Though Jones eventually takes center stage in front of the camera, “The Homesman” initially focuses on the plight of Mary Bee Cuddy (Hilary Swank), a woman who lives alone on a Nebraska homestead and desperately wants to marry. From an early, melancholic scene where she abruptly proposes to a disinterested local, Cuddy is a compelling victim of her own self determination, eager to take charge of her life even as it has no clear trajectory. So it comes as no surprise that when a trio of local women go insane and require transport to a safe haven in Iowa, she volunteers to oversee the mission. What follows is her journey across a dangerous, barren world to the Missouri River, with only her self-involved driver George Briggs (Jones) and the loony cargo to keep her company.
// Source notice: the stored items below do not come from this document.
First-principles data

Compound & Symmetry & Method & ΔH$_{f}$ [eV/atom] \\
\hline
hexagonal Ca$_{2}$Mn$_{12}$P$_{7}$ & P-6 & r²SCAN & -0.68 \\
Zr3Cu4 & I4/mmm & r²SCAN & -0.12 \\
monoclinic GdIrI$_{6}$ & C2 & r2SCAN+rVV10 & -0.83 \\
orthorhombic VW$_{5}$Ir$_{6}$ & Immm & r²SCAN & -0.34 \\
HfZr3C2Sb2 & P3m1 & r²SCAN & -0.89 \\
orthorhombic TbErAg$_{2}$S$_{4}$ & Cmm2 & r²SCAN & -1.56 \\
trigonal Mg$_{3}$BiSb & P3m1 & r2SCAN+rVV10 & -0.40 \\
trigonal CdVSbO$_{6}$ & P-31c & r²SCAN & -1.84 \\
orthorhombic BaNi$_{5}$Si$_{3}$ & Cmcm & r²SCAN & -0.53 \\
orthorhombic C$_{10}$H$_{12}$Br$_{6}$N$_{4}$O & Fdd2 & r2SCAN+rVV10 & -0.18 \\
cubic Rb$_{2}$PaWO$_{6}$ & Fm-3m & r²SCAN & -2.75 \\
orthorhombic Ag$_{2}$Ni$_{3}$(HPO$_{4}$)(PO$_{4}$)$_{2}$ & Ima2 & r2SCAN+U & -1.75 \\
Cs3Ag2CaBr9 & P-3m1 & r2SCAN+rVV10 & -1.45 \\
trigonal AlSiS$_{3}$ & P-31m & r2SCAN+rVV10 & -0.92 \\
orthorhombic PuRuGaH$_{2}$ & Cmcm & r²SCAN & -0.52 \\
monoclinic C$_{6}$H$_{7}$Br$_{2}$N & P2$_{1}$/c & r2SCAN+rVV10 & -0.12 \\
PdIr2S4 & Pnma & r²SCAN & -0.45 \\
tetragonal Ba$_{2}$ThHfO$_{6}$ & I4/m & r²SCAN & -3.61 \\
tetragonal lanthanum sulfide chloride (LaSCl) & P4/nmm & r2SCAN+rVV10 & -2.66 \\
NaLaSn2Se4 & P2/m & r2SCAN+rVV10 & -1.17 \\
ScMg2ZrCu2Au2 & P-4m2 & r²SCAN & -0.46 \\
C12H8MnN10 & P-1 & r2SCAN+rVV10 & 0.13 \\
monoclinic Sc$_{6}$GaP$_{2}$Se$_{3}$ & C2/m & r²SCAN & -1.62 \\
tetragonal La$_{2}$PdPt$_{4}$Sn$_{3}$ & P-4m2 & r²SCAN & -0.90 \\
orthorhombic Zr$_{3}$AlC & Cmcm & r²SCAN & -0.68 \\
monoclinic Ba$_{3}$BiPd$_{2}$O$_{9}$ & C2/c & r²SCAN & -1.75 \\
monoclinic Ca$_{2}$NpVO$_{6}$ & P2$_{1}$/c & r2SCAN+U & -3.14 \\
tetragonal Zr$_{2}$FeH$_{5}$ & P4/ncc & r²SCAN & -0.42 \\
tetragonal NiPd$_{4}$Al$_{5}$ & P4/mmm & r²SCAN & -0.84 \\
KNa₂AsBr₆ & R3 & r2SCAN+rVV10 & -1.26 \\
ThRu2GeSi & I4mm & r²SCAN & -0.87 \\
rhombohedral Ba$_{2}$Pd$_{6}$ZnIn & R-3 & r²SCAN & -0.56 \\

And as she gets swept into their insanity, the movie does as well.

Yet many aspects of “The Homesman” resemble familiar westerns. Rodrigo Prieto’s cinematography is a beautiful mixture of gold-and-brown imagery, and Jones’ camerawork is confident, keeping this unseemly narrative moving ahead even as it routinely changes course. At first, “The Homesman” is a tame character study of its female lead, but the manias of the three women—one of whom kills her newborn child—unfold with the touchstones of a horror movie. However, the atmospheric shifts come and go like the dusty winds that sweep the plains. Before long, the movie transforms into a whimsical buddy comedy and an action movie. Fun when it’s not completely baffling, “The Homesman” has no specific precedent.
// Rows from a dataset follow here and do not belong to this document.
DFT results

Measurements on La2Se3 (I-43d) find a formation enthalpy of -933.5 kJ/mol, or -1.935 eV/atom. When lanthanum sesquiselenide [P-3m1, no. 164] is calculated with DFT (r2SCAN), the enthalpy of formation is -2.27 eV/atom.
We ran DFT (PBE) on zirconium sesquioxide [Pnma, no. 62] and found that its enthalpy of formation is -3.02 eV/atom.
When Ag3TaS4 [P-43n] is calculated with DFT (r2SCAN), the enthalpy of formation is -0.49 eV/atom.
In the lab, GaSe (phase not stated) shows a formation enthalpy of -146.4 kJ/mol (298 K). We ran DFT (PBE) on gallium(II) selenide [Fm-3m, no. 225] and found that its enthalpy of formation is -0.37 eV/atom.
When ordered Ta0.5Nb0.5S2 [P-6m2, no. 187] is calculated with rev-vdW-DF2, the enthalpy of formation is -1.13 eV/atom.
When Heusler Pd2ZrAl [Fm-3m, no. 225] is calculated with DFT (r2SCAN), the enthalpy of formation is -0.82 eV/atom.
When ZnMnCrO4 [P43] is calculated with DFT (r2SCAN), the enthalpy of formation is -2.11 eV/atom.
We ran DFT (PBE) on Mn4Co4NiSn [R-3m, no. 166] and found that its enthalpy of formation is -0.03 eV/atom.
When CaYb2Mg3Si3 [Amm2, no. 38] is calculated with DFT (r2SCAN), the enthalpy of formation is -0.52 eV/atom.
When Gd2Cr3Pt15 [R-3m, no. 166] is calculated with DFT (r2SCAN), the enthalpy of formation is -0.56 eV/atom.
We ran DFT (PBE) on EuNi4B4 [P4_2/n, no. 86] and found that its enthalpy of formation is -0.35 eV/atom.
When MgPt3S4 [Pm-3n] (no spin) is calculated with DFT (r2SCAN), the enthalpy of formation is -0.66 eV/atom.
When Ni4O5 [I4/m, no. 87] is calculated with DFT (r2SCAN), the enthalpy of formation is -1.04 eV/atom.
When Li4SnO4 [C2/m, no. 12] is calculated with DFT (r2SCAN), the enthalpy of formation is -2.05 eV/atom.
When HfO2 (monoclinic, P21/c) is measured, the formation enthalpy is -1144.7 kJ/mol (298 K). When hafnia [P4_2/nmc, no. 137] (ISPIN = 1) is calculated with DFT (r2SCAN), the enthalpy of formation is -3.75 eV/atom.
We ran r2SCAN+rVV10 on BaPtSb [P6_3/mmc, no. 194] and found that its enthalpy of formation is -1.06 eV/atom.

Swank is typically strong in an underdeveloped role as a solitary woman both in charge of her life and eager for companionship. Compared to female-centric westerns like “True Grit,” she’s a pathological outsider, fiercely individualistic and awkward in equal measures, but always a commanding presence. Yet once Jones enters the picture, he quickly turns into the star of the show. A cartoonish drifter she first discovers hanging from a noose on horseback, Jones’ Briggs is a klutzy troublemaker who provides the ideal counterpoint to Cuddy’s restrained demeanor.

As the pair cope with dwindling resources, the mad women’s escape attempts and the threat of Native Americans, “The Homesman” shifts gears at an increasingly faster rate, to the point where its lack of predictability turns into a greater focal point than the actual plot. In one of its biggest gambles, an amusing sex scene is counteracted by a sudden death that fails to resonate on any emotional level. But it’s just the first of many abrupt twists still to come.
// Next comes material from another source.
Computed values

novgorodovaite (CaCH2O3Cl) by DFT-PBEsol (remark: doubtful) → m_e* 3.60 mₑ
ordered Mg0.6Cd0.4O (space group Immm, No. 71) by DFT-PBE → m_e* 0.26 mₑ
ScY2AlO6 (space group Cm, No. 8) by DFT-PBE → m_e* 0.62 mₑ
Sc3In2AlN6 (space group C2/m) by DFT-PBE → m_e* 0.58 mₑ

As a clownish nomad whose motives are never entirely clear, Jones’ performance matches the eccentricity of his directorial pacing. Unfortunately, few other actors receive enough screen time to register as anything other than stunt casting. Cameos include Tim Blake Nelson as a knife-waving lunatic, James Spader as a cruel-hearted hotel owner, and no less than Meryl Streep in a gentle, maternal mode during the final act. While “The Homesman” may represent a kaleidoscopic attempt to build on western traditions, the random slew of familiar faces have a distracting quality. 

Yet the sheer oddness holds plenty of appeal, particularly once the focus shifts to Briggs. As the traces of a revenge drama come and go, “The Homesman” toys with the very idea of the hardened male hero of western yore. In a closing song-and-dance sequence, the movie ends on a morally ambiguous note, though the specifics of its characters’ behavior are bound to inspire a range of interpretations—illustrating Jones’ uneven grasp on the big picture.

Of all the movies in the main competition at Cannes this year, nothing else contains so many peculiar choices and surprising turns. Turkish director Nuri Bilge Ceylan’s “Winter Sleep” provides an extensive viewing challenge dense with dialogue and subtext, but that should come as no surprise for anyone familiar with his work. Jean-Luc Godard’s “Goodbye to Language” is certain to offer plenty of outré elements, but that’s always to be expected from the New Wave provocateur. “The Homesman,” on the other hand, looks like many movies we’ve seen before, while constantly rejigging their ingredients to such a confounding degree that it becomes a parody of the exact same components that it seems to take seriously.

Grade: B-

“The Homesman” premieres this weekend at the Cannes Film Festival. It does not yet have U.S. distribution.